Once a thriving small-scale fishing town, the Angsila community has struggled in past decades to sustain the way of life of its fisheries due to a variety of factors.
On an ecological scale, unfiltered waste from nearby factories and new suburbs is released into the rivers and canals, feeding directly into Angsila Bay.
The resulting diminished water quality and decreased aquatic life and profitability in seafood cultivation has led to the abandonment of traditional fisheries.
In particular, the younger generation has left their hometown to seek more profitable jobs in factories, offices, or retail businesses in nearby Bangkok.
As a result, the Angsila Oyster Scaffolding Pavilion Project aims to re-vitalize Angsila's struggling fishing/seafood industry through the creation of a new oyster eco-tourism infrastructure prototype.
The pavilion design draws on and “bastardizes” the widely deployed bamboo scaffolding traditionally used for oyster cultivation.
When in use, local fishermen bring small groups of visitors from Angsila to the pavilion, where they can handpick oysters pulled from the ocean below, which are then prepared fresh to eat …a sea-to-table dining experience in a remarkable coastal setting.
This new oyster-tasting experience allows the Angsila fisherman to relay their fishing history and oyster cultivation heritage directly to visitors in a new and interactive way.
Serving shellfish cultivated right on the scaffolding also ensures seafood freshness for tourists while providing the Angsila Fishermen with an opportunity to campaign for the protection of Angsila Bay’s sensitive coastal ecology.
When not utilized as a tasting pavilion for eco/tourists, the covered platforms become recreational fishing piers for local fishermen, who bring their families to the platform with fishing poles, bait, and hooks in order to catch a variety of local fish naturally drawn to the clean, shellfish-filtered waters surrounding the oyster and mussel bundles in the waters below.

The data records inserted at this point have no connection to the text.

We ran RPBE on rescaled rev-vdW-DF2 geometries on one bromine atom incorporated on the silicon sublattice in the outermost plane of the silicon-terminated (011) face of IrSi (axes b < a < c, Br relaxes off the site) (remark: the same calculation in rev-vdW-DF2 missed its lab check on pure metals; reference state: a whole plane shifted sideways, so it may depend on the slab's size) and found that its E_seg (vs. equivalent site 4.5 Å deep, negative when this site is preferred) is -3.09 eV.
When the aqueous conversion of [Cu(C3H2O4)2(H2O)]²⁻ (square pyramidal, doublet, ligand bound by 4 carboxyl O) to [Cu(C3H2O4)2(H2O)2]²⁻ (square pyramidal, doublet, ligand bound by 3 carboxyl O) (balanced by liquid water; ligand, in any protonation state: malonate) is calculated with LC-ωPBE-D3(BJ)/SMD//B3LYP-D4 with no outer waters (remark: not checked against measurements), the standard free energy change ΔG° at 25 °C is 27.3 kJ/mol.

First-principles data

Q: What does r2SCAN meta-GGA give for AlBNP (No. 12)?
A: The m_h* (harmonic average over directions) is 0.716 m_e.

Q: What does DFT (PBEsol) give for KIBr6 (No. 2) (remark: doubtful)?
A: The m_h* (harmonic average over directions) is 1.177 m_e.

Q: What does MVS give for Cs2K2Mg4Sb3As (No. 107)?
A: The m_h* (harmonic average over directions) is 0.615 m_e.

Task: estimate the DFT (PBEsol) result for Cd3Pb4S3Se4 (No. 160).
Answer: m_h* (harmonic average over directions) 0.423 m_e

Q: What does DFT (PBEsol) give for NaCu2InTiSe4 (No. 111) (lattice fixed to that of Cu2AgInTiSe4) (remark: doubtful)?
A: The m_h* (harmonic average over directions) is 1.056 m_e.

Task: estimate the PBEsol+D3 result for MgHgTe2 (No. 31) (uniaxial strain ε = +1.5% along [010]).
Answer: m_h* (harmonic average over directions) 0.189 m_e

Q: What does WC give for Cs4Rb4ZnHgBi4 (No. 12) (at 0.5 gigapascals) (remark: doubtful)?
A: The m_h* (harmonic average over directions) is 1.106 m_e.

Q: What does r2SCAN-L give for CTe14 (No. 166)?
A: The m_h* (harmonic average over directions) is 1.144 m_e.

The pavilion design innovates from every day, sustainable, inexpensive materials, labor, and construction techniques.
Like traditional oyster scaffoldings, the new scaffolding is built entirely by Angsila fishermen, utilizing local shallow-ocean bamboo construction techniques that require no power tools.

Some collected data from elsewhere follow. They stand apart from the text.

At the HSE06-D3(BJ)//r2SCAN+rVV10 level, the reaction O-SiH3* + H2O2 → O-SiH2(OOH)* + H2 (co-reactant's ligand exchange; following O-H* + SiH3(NiPr2) → O-SiH3* + HNiPr2; the grafted Si is bonded to one O of the surface) on OH-terminated α-cristobalite SiO2(101), 4.9 single SiOH/nm² (lateral cell area of 1.63 nm²) (remark: r2SCAN+rVV10 missed its lab check on barriers; a lower path may exist) shows a ΔE‡ (from the adsorbed state) of 1.34 eV, a transition state energy with respect to the isolated reactants of 0.65 eV and an activation energy of the reverse reaction starting from the adsorbed products of 1.65 eV.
At the revPBE level, ceria (CeO2) (space group Fm-3m) (remark: without LO-TO splitting) shows a highest Γ-point phonon frequency of 408 1/cm. Measurements on it find a highest zone-centre phonon of 464 cm⁻¹ (cubic fluorite, ceramic, 300 K, Raman scattering). At the r²SCAN+D4 level, matlockite-type BaClF (space group P4/nmm) shows a ΔH_f of -3.68 eV per atom. According to G0W0 from HSE06, Br9Rb3Sb2 (space group P-3m1) (geometry: r2SCAN-rVV10) has a calculated bandgap energy of 3.31 eV. In experiments on Br9Rb3Sb2 (P-3m1), the optical gap is 2.48 eV. According to DFT-HSE06, akimotoite (MgSiO3) (space group R-3) has a ΔH_f of -2.83 eV per atom. Measurements on it find a formation enthalpy of -1509 kJ/mol (akimotoite, 298 K).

{"formula": "Ca2InGa2GeSi2O12F", "sg": "P21/m", "xc": "r²SCAN", "modulus of rigidity (G) [GPa]": 54, "Young's modulus (Y) [GPa]": 141}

The fishermen manually drive each bamboo column into the ocean floor, "pogo-stick" style. Rejected car seatbelts, acquired at a discount due to discoloration from local auto plants, are used to tie all of the bamboo members together.
A graphic red (complimenting the greenish bay waters), light-filtering agricultural tarp, commonly used in nearby nurseries, shades visitors from the ocean sun yet allows for the passage of ocean breezes.